Many of Euong’s customers work hair and nail salons, which is not considered essential in the order. The order currently lasts through May 3, but could be extended at any time, and government officials have expressed this week that restrictive measures are likely to be eased gradually.
Euong worried about how long the stay-home order would last — and how that would affect the market.
“I hope everything will go back (to normal),” she said.
Sonoma County officials haven’t received any reports of racism against the community that makes up about 4.6% of the region’s population, according to 2019 census data. But stories of Asian Americans being harassed, attacked or spit on elsewhere in the U.S. concerned local officials enough to create a reporting website. The website, set to launch later this month, allows county residents to report any human rights violation.
The community has also banded together to support Asian American businesses during the slowdown. Nancy Wang is the president of the Redwood Empire Chinese Association, a Sonoma County nonprofit that provides educational and charitable services related to the preservation and sharing of Chinese culture. Before the countywide isolation order, she visited several local Asian restaurants.
“I noticed that business is so slow, especially (at) Chinese restaurants,” she said. “I want to support them.”
‘Not the only one’
Goji Kitchen on Mendocino Avenue is currently only doing takeout, since Sonoma County’s stay-at-home order doesn’t allow restaurants to offer dine-in service. But still, business has been much slower than usual, said Jennifer Chang, one of the restaurant’s owners.
“We worry, but there’s nothing we can do now,” Chang said. “We’re just trying to hang in there, go one day at a time.”
Chang said she believes the decline in business is because of the stay-at-home order, rather than an example of anti-Asian discrimination. She said the order “affects everybody,” so her business is “not the only one” suffering right now.

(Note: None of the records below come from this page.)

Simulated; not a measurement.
{"material": "P-4m2 AlGaAs₂(112) [zincblende (110)] on Ia-3 La₂O₃(110)", "family": "junctions of semiconductors and insulators", "design": {"substrate": "La2O3 Ia-3", "film": "AlGaAs2", "fit": 1}, "method": "One abrupt interface between two stoichiometric slabs in vacuum, at 0 K, with the film strained to the substrate. Indices are on the axes of each space group's standard setting. Each crystal was relaxed beforehand in r²SCAN+rVV10 in VASP. The learned potential PET-MAD ranked its faces and endings, and with D3 chose the arrangement, and but for magnetic metals and some other magnets set the film's thinning and inner displacements and each slab's far face, which DFT holds as they are. r²SCAN+rVV10 in our DFT code (PAW, 480 eV, dipole correction) relaxed up to 6 Å on each side of the interface, and the same atoms of each slab alone, for up to three pairs of endings. The values are those of the pair with the highest work of separation less the cost of its two cuts, which is the potential's less what the bare slabs gain in DFT. Band edges are those of the unstrained bulk crystals in HSE06, plus any spin–orbit shift from r²SCAN in VASP, lined up by the atoms' potentials in each slab's middle, and followed to the interface along any field there.", "check_against_measurements": {"summary": "The valence offsets were compared with published measurements on 103 pairs, whatever face was measured, and the conduction offsets on 40, many of them derived from measured gaps. They were 0.91 and 0.93 eV off (root mean square). Half of the valence offsets were within 0.38 eV, but 19 missed by over 1 eV, and the worst by 3.9 eV. Sorted afterwards, those with a face that is said to be made neutral by a partly filled plane, or with a warning of a field, did no better than predicting no change, and those with a gap of over 6 eV were about 1.2 eV off. The work and the dipole are unchecked. About a fifth of the library was added after this comparison: most of its magnets, ordered alloys and semimetals, every crystal of over 24 atoms, and those with Pr, Nd or a noble gas.", "properties": {"valence offset": {"bar": "missed, with a mean error in a change of 0.92 eV, against a bar of 0.35 and 1.76 for predicting no change", "least_change_taken_as_resolved": "0.95 eV"}, "conduction offset": {"bar": "missed, with a mean error in a change of 0.70 eV, against a bar of 0.35 and 1.42 for predicting no change", "least_change_taken_as_resolved": "0.95 eV"}}}, "warnings": ["Only those faces of La₂O₃ that have small cells were tried, so it may have one of lower energy.", "AlGaAs₂ is a small ordered cell, which stands for a crystal whose mixed atoms are usually disordered. Its gap and band edges may differ from a random one's by a few tenths of an eV.", "Nothing tests how far the two crystals would react in time, or whether this interface could be grown. Other faces, endings or oxygen contents can give very different values."], "substrate": {"formula": "La2O3", "space_group": "Ia-3", "lattice_lengths_A": [11.335, 11.335, 11.335], "face": "(110)", "cells_in_the_ending": 1, "outer_planes_before_relaxing": "La₃O₄, LaO₂ at 0.4 Å, LaO₃ at 2.0 Å, La₃O₃ at 2.4 Å", "on_the_relaxed_bare_face": "each element's outermost atom lies at a depth of 0.0 Å for La and 0.0 Å for O", "hse06_gap_eV": 4.91, "r2scan_rvv10_gap_without_spin_orbit_coupling_eV": 3.78, "spin_orbit_coupling_included": true, "bare_ionisation_energy_eV": 5.04, "bare_electron_affinity_eV": 0.13}, "film": {"formula": "AlGaAs2", "space_group": "P-4m2", "lattice_lengths_A": [3.996, 3.996, 5.672], "face": "(112)", "cells_in_the_ending": 1, "outer_planes_before_relaxing": "AlGaAs₂, AlGaAs₂ at 2.0 Å", "on_the_relaxed_bare_face": "each element's outermost atom lies at a depth of 0.0 Å for As, 0.7 Å for Ga and 0.7 Å for Al", "note": "The lattice lengths are the unstrained crystal's, and the bare levels the strained film's.", "hse06_gap_eV": 1.75, "r2scan_rvv10_gap_without_spin_orbit_coupling_eV": 1.46, "spin_orbit_coupling_included": true, "bare_ionisation_energy_eV": 5.47, "bare_electron_affinity_eV": 3.72}, "fit": "2 cells of AlGaAs₂(112) on 1 of La₂O₃(110), with [20-1] along [1-1-1], in 90.8 Å² and 188 atoms; the film is strained by +0.3% and +0.1% in the plane and +0.0% along its normal", "values": {"valence_offset_eV": 2.82, "conduction_offset_eV": -0.34, "work_of_separation_J_per_m2": 1.62, "shortest_distance_across_A": 1.76, "interface_dipole_eV": 3.24, "alignment": "straddling (type I), with the lower conduction edge in AlGaAs₂ and the higher valence edge in AlGaAs₂"}, "standard_errors": {"work_of_separation_J_per_m2": 0.03, "valence_offset_eV": 0.24, "conduction_offset_eV": 0.24, "interface_dipole_eV": 0.31}, "definitions": {"valence_offset_eV": "The film's valence edge less the substrate's.", "conduction_offset_eV": "The film's conduction edge less the substrate's.", "work_of_separation_J_per_m2": "The energy to part the interface into two relaxed slabs, with the film still strained.", "shortest_distance_across_A": "The shortest distance between an atom of the substrate and one of the film.", "interface_dipole_eV": "How far joining raises the film's levels against the substrate's, from where a common vacuum level puts them.", "standard_errors": "Rough allowances for tied endings, a field in a slab, charge in r²SCAN's bands or a semimetal's gap on the k-mesh. They aren't statistical, and leave out the method's own error."}, "search": ["the learned potential PET-MAD, with D3's dispersion, relaxed 64 placings of 2 pairs of endings, and has a work of separation of 1.57 J/m² for this one", "La₂O₃ ends, before relaxing and in one cell of its face, in La₃O₄, LaO₂ at 0.4 Å, LaO₃ at 2.0 Å, La₃O₃ at 2.4 Å", "AlGaAs₂ ends, before relaxing and in one cell of its face, in AlGaAs₂, AlGaAs₂ at 2.0 Å", "AlGaAs₂'s indices are on its ordered cell's axes, and its (112) is the (110) face of its parent zincblende"], "other_endings": ["in the same DFT with La₂O₃ ending in LaO₃, La₃O₃ at 0.4 Å, La₃O₄ at 2.2 Å, LaO₂ at 2.5 Å, which ranks 0.06 J/m² behind: valence offset +2.33 eV, conduction offset −0.83 eV, dipole +2.63 eV and work of separation 1.56 J/m², with a bare ionisation energy of 5.17 eV for La₂O₃ and Al–O nearest across (its joined cell's furthest atom, of Ga, moved 0.69 Å)", "another pair of endings ties with the first, in this ranking or in the potential's alone, so its values could have come first"], "bonding": "shortest distance across 1.76 Å (Al–O, the film's atom first); contacts within 1.17 times their covalent radii and 0.7 Å of both atoms' shortest: Al–O 2.2 per nm² at 1.76–1.80 Å, Ga–O 2.2 per nm² at 1.92–1.94 Å, As–La 5.5 per nm² at 2.97–3.60 Å", "structure": {"cell_A": [[9.816, 0.0, 0.0], [-3.272, 9.255, 0.0], [0.0, 0.0, 53.76]], "symbols": "O La O O La La O O La O La O O O La La O O O La O La O O La La O O La O La O O O La La O O O La O La O O La La O O La O La O O O La La O O O La O La O O La La O O La O La O O O La La O O O La O La O O La La O O La O La O O O La La O O O La As Ga Al As As Ga Al As As Ga Al As As Ga Al As As Ga Al As As Ga Al As As Ga Al As As Ga Al As As Ga Al As As Ga Al As As Ga Al As As Ga Al As As Ga Al As As Ga Al As As Ga Al As As Ga Al As As Ga Al As As Ga Al As As Ga Al As As Ga Al As As Ga Al As As Ga Al As", "substrate_atoms": 100, "positions_from_the_learned_potential_A": [[0.89, 4.56, 6.78], [4.71, 0.27, 6.84], [4.1, 2.51, 6.85], [7.11, 6.4, 6.98], [1.66, 2.4, 7.07], [4.95, 6.99, 7.04], [2.65, 7.5, 7.06], [-0.66, 2.12, 7.32], [-1.37, 4.48, 7.23], [2.57, 0.05, 7.39], [1.82, 5.77, 8.56], [5.63, 8.33, 8.72], [5.63, 0.94, 8.81], [4.32, 5.66, 8.76], [4.75, 3.27, 8.94], [-1.8, 7.83, 8.85], [7.13, 3.61, 9.04], [2.26, 3.37, 9.09], [-0.55, 5.78, 9.04], [8.03, 1.32, 9.15], [-0.79, 9.17, 10.64], [4.72, 7.08, 10.74], [2.24, 6.9, 10.7], [-0.53, 2.46, 10.86], [-1.62, 4.64, 10.94], [4.9, 0.01, 10.94], [7.09, 6.81, 10.99], [4.31, 2.36, 11.15], [1.83, 2.19, 11.15], [7.34, 0.05, 11.23], [-1.45, 7.97, 12.69], [7.1, 3.46, 12.76], [4.31, 5.95, 12.78], [-0.55, 5.64, 12.85], [1.82, 6.05, 12.92], [8.37, 1.42, 12.92], [2.23, 3.67, 12.99], [0.9, 8.36, 13.06], [0.9, 0.9, 13.08], [4.72, 3.6, 13.15], [4.17, 9.25, 14.62], [7.99, 4.76, 14.7], [-2.49, 7.17, 14.71], [4.06, 2.02, 14.84], [4.91, 6.94, 14.92], [1.64, 2.31, 14.92], [-0.78, 2.61, 15.01], [2.49, 6.72, 15.14], [1.82, 9.12, 15.15], [5.65, 4.64, 15.23], [8.37, 1.02, 16.7], [2.38, 3.73, 16.77], [-0.9, 5.52, 16.79], [1.04, 0.95, 16.86], [-1.82, 7.83, 16.93], [4.72, 3.21, 16.93], [0.55, 8.24, 17.0], [5.5, 7.94, 17.07], [5.99, 1.17, 17.09], [1.45, 5.92, 17.16], [5.76, 4.56, 18.63], [1.45, 2.45, 18.7], [8.77, 2.27, 18.72], [2.72, 7.07, 18.84], [4.91, 0.0, 18.93], [-1.64, 4.63, 18.93], [3.82, 2.18, 19.02], [-2.23, 6.98, 19.14], [5.09, 6.81, 19.16], [0.78, 4.7, 19.23], [5.07, 3.34, 20.76], [0.53, 8.1, 20.77], [1.05, 1.33, 20.8], [5.96, 1.02, 20.91], [8.34, 1.39, 20.88], [1.81, 6.04, 20.9], [5.5, 8.3, 20.97], [7.47, 3.74, 21.05], [4.16, 5.56, 21.04], [-1.84, 8.23, 21.11], [0.85, 4.58, 22.63], [4.65, 0.13, 22.73], [3.94, 2.44, 22.71], [7.3, 6.68, 22.89], [1.58, 2.27, 22.98], [4.84, 6.92, 22.92], [2.45, 7.3, 22.96], [9.05, 1.85, 23.12], [-1.53, 4.48, 23.14], [-0.98, 9.18, 23.23], [1.8, 5.68, 24.58], [5.61, 8.3, 25.14], [5.5, 0.88, 24.99], [4.04, 5.25, 24.12], [4.68, 3.26, 24.92], [-1.86, 7.83, 24.86], [6.8, 3.16, 24.11], [2.23, 3.4, 25.17], [-0.59, 5.91, 25.18], [7.81, 1.25, 24.93], [-0.56, 2.85, 46.98], [5.02, 7.3, 46.29], [-1.51, 4.98, 46.31], [2.72, 0.56, 46.97], [-0.46, 6.49, 44.74], [8.54, 1.86, 44.83], [-1.26, 8.8, 44.85], [6.1, 8.8, 44.73], [2.79, 0.67, 42.78], [-1.29, 5.31, 42.74], [5.27, 7.63, 42.73], [-0.46, 2.99, 42.77], [6.07, 8.8, 40.75], [-1.29, 8.79, 40.75], [8.55, 1.86, 40.76], [-0.45, 6.48, 40.76], [-0.47, 3.01, 38.75], [5.26, 7.63, 38.75], [-1.26, 5.33, 38.76], [2.83, 0.7, 38.76], [-0.46, 6.48, 36.75], [8.54, 1.84, 36.75], [-1.26, 8.79, 36.76], [6.11, 8.79, 36.76], [2.82, 0.69, 34.75], [-1.27, 5.31, 34.74], [5.29, 7.63, 34.76], [-0.43, 3.0, 34.75], [6.1, 8.78, 32.75], [-1.26, 8.78, 32.74], [8.57, 1.84, 32.75], [-0.42, 6.47, 32.75], [-0.43, 3.01, 30.78], [5.29, 7.62, 30.73], [-1.26, 5.31, 30.77], [2.85, 0.69, 30.77], [-0.4, 6.5, 28.82], [8.52, 1.82, 28.82], [-1.28, 8.8, 28.82], [6.09, 8.78, 28.72], [2.7, 0.6, 26.77], [5.08, 0.38, 26.8], [5.19, 7.57, 26.74], [-0.52, 2.95, 26.83], [2.71, 7.48, 46.98], [1.75, 2.67, 46.29], [5.04, 0.35, 46.31], [5.99, 5.19, 46.97], [6.09, 1.86, 44.74], [2.0, 6.49, 44.83], [5.28, 4.17, 44.85], [2.83, 4.17, 44.73], [6.06, 5.3, 42.78], [5.25, 0.68, 42.74], [2.0, 3.0, 42.73], [2.81, 7.62, 42.77], [2.8, 4.17, 40.75], [5.26, 4.17, 40.75], [2.0, 6.49, 40.76], [6.1, 1.86, 40.76], [2.81, 7.64, 38.75], [1.99, 3.01, 38.75], [5.28, 0.7, 38.76], [6.1, 5.32, 38.76], [6.08, 1.85, 36.75], [2.0, 6.47, 36.75], [5.29, 4.17, 36.76], [2.84, 4.16, 36.76], [6.09, 5.31, 34.75], [5.27, 0.68, 34.74], [2.02, 3.0, 34.76], [2.84, 7.63, 34.75], [2.82, 4.15, 32.75], [5.28, 4.15, 32.74], [2.03, 6.47, 32.75], [6.12, 1.84, 32.75], [2.85, 7.66, 30.8], [2.04, 3.0, 30.72], [5.3, 0.72, 30.71], [6.11, 5.3, 30.75], [6.06, 1.85, 28.63], [2.05, 6.45, 28.86], [5.35, 4.22, 28.69], [2.87, 4.15, 28.7], [6.19, 5.36, 26.69], [-1.2, 5.25, 26.9], [1.86, 2.87, 26.82], [2.78, 7.47, 26.82]], "relaxed_positions_A": [[0.89, 4.56, 6.78], [4.71, 0.27, 6.84], [4.1, 2.51, 6.85], [7.11, 6.4, 6.98], [1.66, 2.4, 7.07], [4.95, 6.99, 7.04], [2.65, 7.5, 7.06], [-0.66, 2.12, 7.32], [-1.37, 4.48, 7.23], [2.57, 0.05, 7.39], [1.82, 5.77, 8.56], [5.63, 8.33, 8.72], [5.63, 0.94, 8.81], [4.32, 5.66, 8.76], [4.75, 3.27, 8.94], [-1.8, 7.83, 8.85], [7.13, 3.61, 9.04], [2.26, 3.37, 9.09], [-0.55, 5.78, 9.04], [8.03, 1.32, 9.15], [-0.79, 9.17, 10.64], [4.72, 7.08, 10.74], [2.24, 6.9, 10.7], [-0.53, 2.46, 10.86], [-1.62, 4.64, 10.94], [4.9, 0.01, 10.94], [7.09, 6.81, 10.99], [4.31, 2.36, 11.15], [1.83, 2.19, 11.15], [7.34, 0.05, 11.23], [-1.45, 7.97, 12.69], [7.1, 3.46, 12.76], [4.31, 5.95, 12.78], [-0.55, 5.64, 12.85], [1.82, 6.05, 12.92], [8.37, 1.42, 12.92], [2.23, 3.67, 12.99], [0.9, 8.36, 13.06], [0.9, 0.9, 13.08], [4.72, 3.6, 13.15], [4.17, 9.25, 14.62], [7.99, 4.76, 14.7], [-2.49, 7.17, 14.71], [4.06, 2.02, 14.84], [4.91, 6.94, 14.92], [1.64, 2.31, 14.92], [-0.78, 2.61, 15.01], [2.49, 6.72, 15.14], [1.82, 9.12, 15.15], [5.65, 4.64, 15.23], [8.37, 1.02, 16.7], [2.38, 3.73, 16.77], [-0.9, 5.52, 16.79], [1.04, 0.95, 16.86], [-1.82, 7.83, 16.93], [4.72, 3.21, 16.93], [0.55, 8.24, 17.0], [5.5, 7.94, 17.07], [5.99, 1.17, 17.09], [1.45, 5.92, 17.16], [5.76, 4.56, 18.63], [1.45, 2.45, 18.7], [8.77, 2.27, 18.72], [2.72, 7.07, 18.84], [4.91, 0.0, 18.93], [-1.64, 4.63, 18.93], [3.82, 2.18, 19.02], [-2.23, 6.98, 19.14], [5.09, 6.81, 19.16], [0.78, 4.7, 19.23], [5.09, 3.34, 20.77], [0.54, 8.1, 20.79], [1.05, 1.33, 20.81], [5.97, 1.02, 20.91], [8.35, 1.41, 20.9], [1.81, 6.05, 20.91], [5.5, 8.31, 20.98], [7.48, 3.76, 21.06], [4.16, 5.56, 21.05], [-1.85, 8.24, 21.14], [0.85, 4.6, 22.66], [4.65, 0.14, 22.74], [3.93, 2.44, 22.7], [7.3, 6.69, 22.91], [1.59, 2.27, 23.0], [4.84, 6.93, 22.93], [2.45, 7.31, 22.98], [9.07, 1.84, 23.16], [-1.54, 4.48, 23.17], [-0.97, 9.18, 23.25], [1.81, 5.67, 24.61], [5.61, 8.27, 25.18], [5.49, 0.89, 25.03], [4.03, 5.24, 24.11], [4.68, 3.26, 24.94], [-1.86, 7.83, 24.89], [6.78, 3.13, 24.08], [2.22, 3.41, 25.22], [-0.61, 5.9, 25.21], [7.8, 1.24, 24.94], [-0.57, 2.83, 47.03], [5.01, 7.28, 46.34], [-1.52, 4.95, 46.35], [2.71, 0.54, 47.02], [-0.47, 6.47, 44.79], [8.53, 1.84, 44.88], [-1.27, 8.78, 44.9], [6.09, 8.78, 44.77], [2.78, 0.65, 42.82], [-1.31, 5.29, 42.78], [5.26, 7.6, 42.78], [-0.47, 2.97, 42.82], [6.06, 8.78, 40.8], [-1.3, 8.77, 40.8], [8.54, 1.84, 40.81], [-0.46, 6.46, 40.81], [-0.48, 2.99, 38.8], [5.25, 7.61, 38.79], [-1.28, 5.3, 38.81], [2.82, 0.67, 38.8], [-0.47, 6.45, 36.8], [8.53, 1.82, 36.79], [-1.27, 8.77, 36.8], [6.1, 8.77, 36.8], [2.8, 0.66, 34.79], [-1.28, 5.29, 34.79], [5.28, 7.61, 34.8], [-0.44, 2.98, 34.8], [6.08, 8.76, 32.79], [-1.28, 8.75, 32.79], [8.56, 1.82, 32.8], [-0.44, 6.45, 32.8], [-0.45, 2.99, 30.82], [5.28, 7.6, 30.78], [-1.27, 5.29, 30.81], [2.83, 0.67, 30.83], [-0.41, 6.48, 28.84], [8.5, 1.8, 28.87], [-1.3, 8.77, 28.87], [6.06, 8.76, 28.75], [2.68, 0.58, 26.83], [5.07, 0.38, 26.84], [5.17, 7.54, 26.77], [-0.53, 2.93, 26.88], [2.7, 7.45, 47.03], [1.74, 2.65, 46.34], [5.02, 0.33, 46.35], [5.98, 5.17, 47.02], [6.07, 1.84, 44.79], [1.98, 6.47, 44.88], [5.27, 4.15, 44.9], [2.82, 4.15, 44.77], [6.05, 5.28, 42.82], [5.24, 0.66, 42.78], [1.98, 2.98, 42.78], [2.8, 7.59, 42.82], [2.79, 4.15, 40.8], [5.24, 4.14, 40.8], [1.99, 6.47, 40.81], [6.08, 1.84, 40.81], [2.79, 7.61, 38.8], [1.98, 2.98, 38.79], [5.27, 0.68, 38.81], [6.09, 5.3, 38.8], [6.07, 1.83, 36.8], [1.98, 6.45, 36.79], [5.28, 4.14, 36.8], [2.82, 4.14, 36.8], [6.08, 5.29, 34.79], [5.26, 0.66, 34.79], [2.01, 2.98, 34.8], [2.83, 7.61, 34.8], [2.81, 4.13, 32.79], [5.27, 4.13, 32.79], [2.01, 6.45, 32.8], [6.11, 1.82, 32.8], [2.84, 7.64, 30.84], [2.02, 2.98, 30.77], [5.28, 0.7, 30.76], [6.1, 5.29, 30.81], [6.04, 1.83, 28.68], [2.04, 6.42, 28.9], [5.33, 4.2, 28.76], [2.85, 4.12, 28.73], [6.17, 5.33, 26.76], [-1.22, 5.22, 26.92], [1.85, 2.84, 26.85], [2.77, 7.47, 26.87]], "largest_force_eV_per_A": 0.061}, "run_times": ["structure search with the learned potential PET-MAD and D3 (188 atoms): 578 s on 16 vCPUs (Intel Xeon).", "r²SCAN+rVV10 potentials and edges of a bulk crystal in our DFT code, 2 runs (4 to 40 atoms): 7 to 14 s each on 16 vCPUs (AMD EPYC, Intel Xeon).", "HSE06 band edges of a bulk crystal in our DFT code (40 atoms): 18 s on 60 vCPUs (AMD EPYC).", "HSE06 band edges of a bulk crystal in our DFT code (4 atoms): 9 s on 16 vCPUs (AMD EPYC).", "r²SCAN+rVV10 relaxation of a slab in our DFT code, 5 runs (88 to 188 atoms): 89 to 1,006 s each on 16 vCPUs (AMD EPYC, Intel Xeon).", "r²SCAN+rVV10 single point of a slab in our DFT code, 5 runs (88 to 188 atoms): 28 to 260 s each on 16 vCPUs (AMD EPYC, Intel Xeon)."]}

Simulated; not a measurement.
{"title": "On fluorinated β-Ga₂O₃(010), with 11.6 F per nm², one Ga atom takes 3 CH₃COO in exchange for the surface's halide", "sort": "ligand exchange", "process": "A model of a step in thermal atomic layer etching. Materials and reagents are varied systematically, so this pair needn't be a known or workable etch.", "surface": "fluorinated β-Ga₂O₃(010), with 11.6 F per nm². The reacting atom is one of the top Ga atoms, chosen for its bonds to F. It starts with 3 F and 2 O as neighbours, of which no F is terminal.", "notation": "Each energy is that of its equation's right side less the left, so it's negative where energy is released. What isn't in square brackets is a gas.", "series": [{"series": "On fluorides and fluorinated surfaces, a metal atom takes 3 CH₃COO in exchange for the surface's halide", "what_changes": "the surface", "here": "fluorinated β-Ga₂O₃(010), with 11.6 F per nm²"}, {"series": "On fluorinated β-Ga₂O₃(010), with 11.6 F per nm², one Ga atom takes 3 of an anionic ligand in exchange for the surface's halide", "what_changes": "the ligand", "here": "CH₃COO"}, {"series": "On fluorinated β-Ga₂O₃(010), with 11.6 F per nm², one Ga atom takes one CH₃COO after another", "what_changes": "their number", "here": 3}, {"series": "On fluorides and fluorinated surfaces, a metal atom takes as many CH₃COO as its valence", "what_changes": "the surface", "here": "fluorinated β-Ga₂O₃(010), with 11.6 F per nm²"}], "method": {"slab": "The slab was cut from the bulk crystal, with 6 planes, of which the lowest 2 are held. Some of the top layer's O were each exchanged for two F, at places that were sought with the learned potential PET-MAD and ranked in r²SCAN+rVV10. Its back has the same ending, which is held too. For this record DFT relaxed all but the 48 held atoms of the slab's 136 (Ga₄₈O₅₆F₃₂), in a periodic cell of 11.59 by 12.21 Å at 104° (1.37 nm²) that is 30 Å high.", "dft": "Plane-wave PAW DFT in our DFT code, with a cutoff of 570 eV (around which the plane waves fade out), the Γ point alone, Gaussian smearing of 0.02 eV and a dipole correction. Each gas is one molecule in a box, at the same cutoff. Structures were converged on r²SCAN+rVV10's own forces, to 0.03 eV/Å unless a doubt says otherwise, by our optimiser, in which a learned potential only chooses the next point. Each energy is then a single point with a search for lower electronic states, magnetic ones included. The values in HSE06-D3(BJ), rev-vdW-DF2, RPBE and ωB97M-V are such single points on r²SCAN+rVV10's structures, and not those methods' own minima or saddles. RPBE has no dispersion term, so can put a state that dispersion binds, as it does a large adsorbed molecule, far too high.", "search": "Each changed surface was searched with the potential PET-MAD-S 1.6, learned from r²SCAN without spin, with D3(BJ) added, in 432 to 624 relaxations from random starts, short hot dynamics, ligands placed anew and hops of anions. Only forms in which every ligand is whole and bonded to the reacting atom, and no other metal atom has moved by over 1.6 Å, were counted. Those counts include a deeper search, from new starts and with more moves of anions, for the surface with 2 CH₃COO on its Ga atom and 2 F fewer, the surface with 3 CH₃COO on its Ga atom and 3 F fewer and the surface without its Ga atom and 3 F. The vacancy was also searched without the limit on moves. Molecules' shapes and spins were searched with the learned potential OrbMol-v2. DFT relaxed the lowest one or few of each, and its own lowest is given. A lower form may exist."}, "known_errors": ["This sort missed our check against the temperatures at which chlorosilanes and TiCl₄ begin to etch fluoride powders, which tests only an order. Over 17 cases, the energy of an atom's whole removal from one flat face in r²SCAN+rVV10 put 28 of 38 like pairs (74%) in the measured order, where the mark was 75% and chance gives 50%. Those cases rest on seven slabs, and no other ligand or sort of surface was tested.", "A search with twice the effort and another seed led DFT to a form of one of the changed surfaces over 0.1 eV lower in 11 of 46 repeated cases (by up to 1.33 eV). Those repeats were made without any deeper search. On halides, slabs with 1.5 to 2.1 times the atoms changed 12 cases' energies by 0.076 eV on average (2.1% of their mean size), and by at most 0.22. VASP, on the same structures and where it found the same total moments, changed 26 cases' energies by 0.035 eV on average (1.3% of their mean size), and by at most 0.18. A finer k-mesh changed 24 cases' energies by 0.007 eV on average (0.2% of their mean size), and by at most 0.08.", "With two or more ligands on the atom, one search alone can miss a far lower form. On matching slabs of Hf and Zr compounds, its summed uptakes agreed within about 0.2 eV for one ligand, but with more they differed by 0.6 to 1.5 eV in 10 of 38 pairs. With a deeper search on both, 10 of 64 pairs still differed by 0.5 to 3.0 eV.", "Molecules and crystals passed our check of the changes between like cases, against measured or tabulated enthalpies, which include the vibrations that these energies lack. r²SCAN+rVV10's mean errors, with their shares of the enthalpies' mean size, were 0.17 eV (5%) for 19 sublimations of halides, 0.10 eV (9%) for 13 gaseous dimers and adducts, 0.31 eV (33%) for 9 gas reactions that each exchange two to four F for Cl (half of it from InF₃ alone) and 0.33 eV (35%) for 4 reactions that form gaseous acetylacetonates. In the first two groups its values mostly lie above the enthalpies. On r²SCAN+rVV10's structures the four shares were 4, 8, 50 and 52% in HSE06-D3(BJ); 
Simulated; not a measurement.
{"formula": "Sr2(CN2)Cl2", "space_group": "C2/m", "property": "spin–orbit splittings at the band edges", "method": {"name": "r²SCAN with spin–orbit coupling", "program": "dft", "known_error": "In our tests on 11 semiconductors with no atom heavier than tellurium, r²SCAN's split-off energies were typically 5% under the measured ones (in Carrier and Wei, arXiv:cond-mat/0403409), while its gaps are usually too narrow, and its spin splittings have had only one test against measurement (Sakano et al., arXiv:1205.3005)."}, "notes": ["The bands, and so the gap, were made self-consistent with spin–orbit coupling, with no atom moved.", "The crystal has an inversion, which with time reversal keeps every level twofold, so no band's spins are split.", "Coordinates of k are in the reciprocal axes of the conventional cell.", "The remaining notes are on the crystal's structure and ground state.", "The gap in r²SCAN is typically 20 to 30% too narrow, by our tests."], "values": {"r²SCAN_gap_without_the_coupling_eV": 4.76, "r²SCAN_gap_with_the_coupling_eV": 4.76, "valence_top_at": "near k = (0.96, 0, 0.12)", "conduction_bottom_at": "Γ", "valence_spin_splitting_meV": 0, "valence_spin_splitting_coefficient_α_eV_Å": 0, "conduction_spin_splitting_meV": 0, "conduction_spin_splitting_coefficient_α_eV_Å": 0}, "structure": {"cell": {"a": 9.655, "b": 4.267, "c": 7.275, "beta": 97.98}, "sites": [["Sr", "4i", 0.3179, 0, 0.2284], ["C", "2a", 0, 0, 0], ["N", "4i", 0.1151, 0, 0.946], ["Cl", "4i", 0.37, 0, 0.6488]], "relaxed_in": "r²SCAN", "starting_structure": "a measured one from the Crystallography Open Database"}, "ground_state": {"method": "r²SCAN", "program": "dft", "energy_above_hull_meV_per_atom": 0, "magnetic_order": "none"}, "notes_on_the_results": {"notes": ["Without the coupling, neither edge is a threefold level that lies clear of the other bands, so no split-off energy is given."]}, "run_times": {"this_property": ["r²SCAN+SOC single point with band energies (7 atoms, 72 k-points, with a search for the band edges over many further k-points): 9 s on 16 vCPUs (AMD EPYC)."]}}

Toyo Japanese Bistro also offers takeout but hasn’t had many customers since the countywide order.
“I’ve been in the restaurant business (for) many years, (but it’s) never been like this before,” said David Toyo, who owns the restaurant. “I worry about it getting worse, but I have confidence everything will get better.”
Despite the slow business, market and restaurant owners said that the few customers they do see frequently thank them for remaining open.
“We’ve had some customers come in saying, ‘Oh, we appreciate you being open,’ ” said Philip Ma, whose family owns Asia Mart on Guerneville Road. “There’s support.”